● **Your instructions**:
Return only that part of the material below which starts with the line containing "the cells may" and goes on through the line containing "Within DFT-HSE06, Ni9AuSn2", restated exactly.

● **The records**:
((

First-principles data

formula  space group  method  remark  ΔE_mix vs. Imm2 Pb3C2Ge and Imm2 Sn3C2Ge [meV per atom]
SnPb5C4Ge2  P1  rev-vdW-DF2  doubtful: it includes the strain energy of another functional's geometry  1.098
Sn3Pb3C4Ge2  Cm  rev-vdW-DF2  doubtful: it includes the strain energy of another functional's geometry  2.618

Calculated properties

r2SCAN shifted to the HSE06 gap + SOC predicts that Sr4Bi2S in Cmce has a refractive index n (λ → ∞) of 3.05, an ε∞ of 9.32, a n(589 nm) of 3.33, a double refraction at long wavelengths of 0.207, an optical birefringence at 589 nm of 0.208 and an optical absorption edge at 1 μm⁻¹ (direct transitions only) of 0.86 eV.
DFT-r2SCAN predicts that CaPd6Sn4 in P-6m2 has a formation energy from the elements of -0.61 eV per atom.
DFT-r2SCAN predicts that the Mössbauer signal from 193Ir nuclei in Y2IrCu in P4/mmm has an isomer shift (IS) at the Ir site relative to Ir metal of 1.84 mm/s.
DFT-r2SCAN predicts that ordered LaPt2Sb0.5As1.5 in P-4m2 has a real permittivity ε′ at 633 nm of 3.3 and an absorptive part ε2 of the complex permittivity for 633 nm light of 16.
Task: estimate the PBEsol+SOC result for a (110) slab of BaSr₂CrF₈ in P-1 (3.5 Å film).
Answer: max. atomic spin moment m_s 3.622 μ_B and largest orbital moment magnitude on any atom 0.044 μ_B

Q: What does PBEsol give for a N substitutional on O (NO) (site 2 of 8) in Ta₂NbSbO₁₀ in Cm (10% N) (remark: doubtful: two programs disagree under PBEsol)?
A: The max. atomic spin moment m_s is 0.514 μ_B.

Experiment gives NiWO4 (P2/c) an ordered moment of 2.25 μB (for Ni, by neutron diffraction, on a single crystal).
Task: estimate the r2SCAN result for nickel tungsten oxide (NiWO₄) in P2₁/c.
Answer: max. atomic spin moment m_s 1.652 μ_B

Task: estimate the HSE06 result for a neutral Na vacancy (next to 2 Cl and 4 H) in Na5HCl4 in I4/mmm (30-atom cell) (remark: doubtful: differences from other cells or methods may come from unequal k-meshes, smearings or other settings).
Answer: max. atomic spin moment m_s 0.379 μ_B

Q: What does HSE12 give for a (100) slab of EuZnSbF in P4/nmm (8.5 Å film)?
A: The max. atomic spin moment m_s is 6.870 μ_B.

Q: What does r2SCAN-L give for OsCl4 in Cmmm?
A: The max. atomic spin moment m_s is 1.333 μ_B.

Task: estimate the WC result for KCrS₂O₈ in P-3.
Answer: max. atomic spin moment m_s 2.701 μ_B

As measured, Gd2Sn2O7 (Fd-3m) has an ordered moment of 6 μB (pyrochlore, for Gd, 0.1 K, powder neutron diffraction).
Task: estimate the GAM result for Gd2Sn2O7 in Fd-3m.
Answer: max. atomic spin moment m_s 6.752 μ_B

Q: What does mBEEF give for Ba substituting for Cs in CsK2CoO2 in I4/mmm (1 in 5)?
A: The max. atomic spin moment m_s is 1.801 μ_B.

Q: What does HSE06 give for a (100) slab of LaCoSb₂ in P4/nmm (6.5 Å film)?
A: The max. atomic spin moment m_s is 2.216 μ_B.

Task: estimate the sX-LDA result for a substitutional Ni dopant (NiGe) in hexagonal-diamond germanium in P6₃/mmc (1 in 48).
Answer: max. atomic spin moment m_s 1.341 μ_B

Task: estimate the HSE06 result for a neutral Bi vacancy (site 2 of 2) in CsRbMg2Bi2 in P4mm (48-atom cell).
Answer: max. atomic spin moment m_s 0.008 μ_B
Ga2AlNP2 (No. 44) (at 8 GPa) was studied in LDA (VWN), where its calculated E_g^dir equals 0.434 eV.
K2CaCdSb2 (P-4m2) (+2.4% uniaxial strain along [100], other dimensions held) was studied in DFT (r2SCAN), where its lowest zone-centre optic mode frequency (negative when imaginary) equals 70.09 1/cm.
ordered Mg0.5Zn0.5Se (No. 160) was studied in DFT-PBEsol, where its lowest zone-centre optic mode frequency (negative when imaginary) equals 49.67 1/cm, its orientationally averaged electronic relative permittivity ε_r,∞ equals 6.006, its mean phonon thermal conductivity κ_ph at a temperature of 300 K equals 11.37 W/(m K), its κ_L perpendicular to c at 300 K equals 11.93 W/(m K), its c-axis component of the lattice thermal conductivity tensor at 300 K equals 10.24 W/(m K) and its average κ_L at 300 K (isotopically pure) equals 11.92 W/(m K).
Within DFT (r2SCAN), KNa2Ag3SbP (No. 160) is found to have a mean atomic volume of 25.2 Å³/atom.
Within hybrid DFT (HSE06), Mn2FeIn (F-43m) (remark: not the ground state; doubtful; without LO-TO splitting) is found to have a highest-frequency Γ mode without LO–TO splitting of 199 1/cm.
Within hybrid DFT (HSE06), SrLaSi2 (No. 63) is found to have a lowest zone-centre optic mode frequency (negative when imaginary) of 79.07 1/cm.
Within hybrid DFT (HSE06), GaSbO3 (No. 160) (at 1.5 GPa) is found to have a calculated E_g^dir of 4.641 eV.
Within DFT-PBEsol, stannite-type Cu2ZnGeS4 (-1% biaxial strain in the (001) plane) is found to have a lowest zone-centre optic mode frequency (negative when imaginary) of 80.32 1/cm.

Computed values

Compound	Symmetry	System	Theory	Remark	Ionization potential (IP) [eV]
MgCN$_{2}$(110) slab	I-42d, #122	9.5-Å-thick slab	r2SCAN	doubtful: the cells may differ in a second way, such as a distortion that only some of them made, so their differences needn't come from the stated change	6.51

Chevrel-phase SrMo$_6$S$_8$(10$\bar{1}$1) slab, outermost layer Sr, subsurface S and, on the other side, outermost layer S, subsurface MoS
functional: DFT (r2SCAN)
mean surface energy: 0.62 J/m²
mean tensile surface stress averaged over directions: -0.3 N/m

Computed values

Within DFT-HSE06, Ni9AuSn2 (P-3m1) (remark: doubtful: it includes the strain energy of another functional's geometry) is found to have a ΔE_f of 0.02 eV per atom.

Within DFT-PBEsol, InLaRb2O4 (P2/m, monoclinic) is found to have a ΔE_f of -2.08 eV per atom.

Simulation summary

surface reaction N2H4(ads) → NH2NH(ads) + H(ads) on Ru(0001) precovered with 1.9 ethylcyclopentadienyl groups per nm², 1.59 nm² cell by RPBE//rev-vdW-DF2 (remark: not checked against measurements) → reaction energy (each species adsorbed separately) -0.98 eV
pristine GaN(10-10), etch step *GaF + HF(g) → *GaF-F + H (on 1 N) (HF splitting its H-F bond; once the site has reacted with 1 HF), 0.99 nm² cell by HSE06-D3(BJ)//r2SCAN+rVV10 (remark: not checked against measurements; other bonds change too) → reaction energy (from the separated reactants to the product) -2.19 eV
clean Pt(111), reaction Hf(NMe2)4 → C8H23HfN4* + H* (by C-H scission; Hf(NMe2)4 = tetrakis(dimethylamido)hafnium) at a full inhibitor layer of 3-hexyne (bound by hexyne → C6H9* + ½ H2; 3.0 per nm²), 1.67 nm² cell by optB88-vdW//r2SCAN+rVV10 (remark: not checked against measurements; a product has no bond to the surface, and might desorb) → reaction energy (from the separated reactants to the adsorbed products) 0.19 eV
elementary step CH2CHC(O)CHCC* + O* → CHCHC(O)CHCC* + OH* on Rh(211) by optB88-vdW//rev-vdW-DF2 (remark: not checked against measurements) → reaction energy (each species adsorbed separately) 0.00 eV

DFT results

GGA-PBEsol predicts that polar orthorhombic (Pca21) Hf0.5Zr0.5O2 with Ti on 6.25% of the cation sites ((111) film, 0% biaxial strain, one Hf15Zr15Ti2O64 SQS, lowest-barrier unconstrained switching path found, 32 f.u.) (remark: not checked against measurements) has a switching barrier E_b of 46.4 meV per formula unit.

GGA-PBEsol gives wurtzite GaN doped with Si (18.8% of cation sites), charge-compensated by cation vacancies (6.25% of cation sites) (fully relaxed, one Ga36Si9N48 SQS, uniform switching through the layered hexagonal (P6_3/mmc) structure) (remark: not checked against measurements) a switching barrier E_b of 400.4 meV per formula unit, an energy difference between the reversed and initial states at fixed dopant positions of 9.1 meV per formula unit and a switched charge density along c divided by two (P_s) of 138.6 μC cm⁻².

{"compound": "Mn1 Pb1 Sc4", "space_group": "F4̄3m, #216", "method": "PBE", "maximum atom-resolved spin moment [μB]": 2.330}
{"compound": "HfZrTaN3", "space_group": "P-3m1", "method": "PBEsol", "D(E) averaged from about 0.4 eV below to about 0.4 eV above EF [states/eV per atom]": 0.362}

))

● **Answer for this exercise**:
MgCN$_{2}$(110) slab	I-42d, #122	9.5-Å-thick slab	r2SCAN	doubtful: the cells may differ in a second way, such as a distortion that only some of them made, so their differences needn't come from the stated change	6.51

Chevrel-phase SrMo$_6$S$_8$(10$\bar{1}$1) slab, outermost layer Sr, subsurface S and, on the other side, outermost layer S, subsurface MoS
functional: DFT (r2SCAN)
mean surface energy: 0.62 J/m²
mean tensile surface stress averaged over directions: -0.3 N/m

Computed values

Within DFT-HSE06, Ni9AuSn2 (P-3m1) (remark: doubtful: it includes the strain energy of another functional's geometry) is found to have a ΔE_f of 0.02 eV per atom.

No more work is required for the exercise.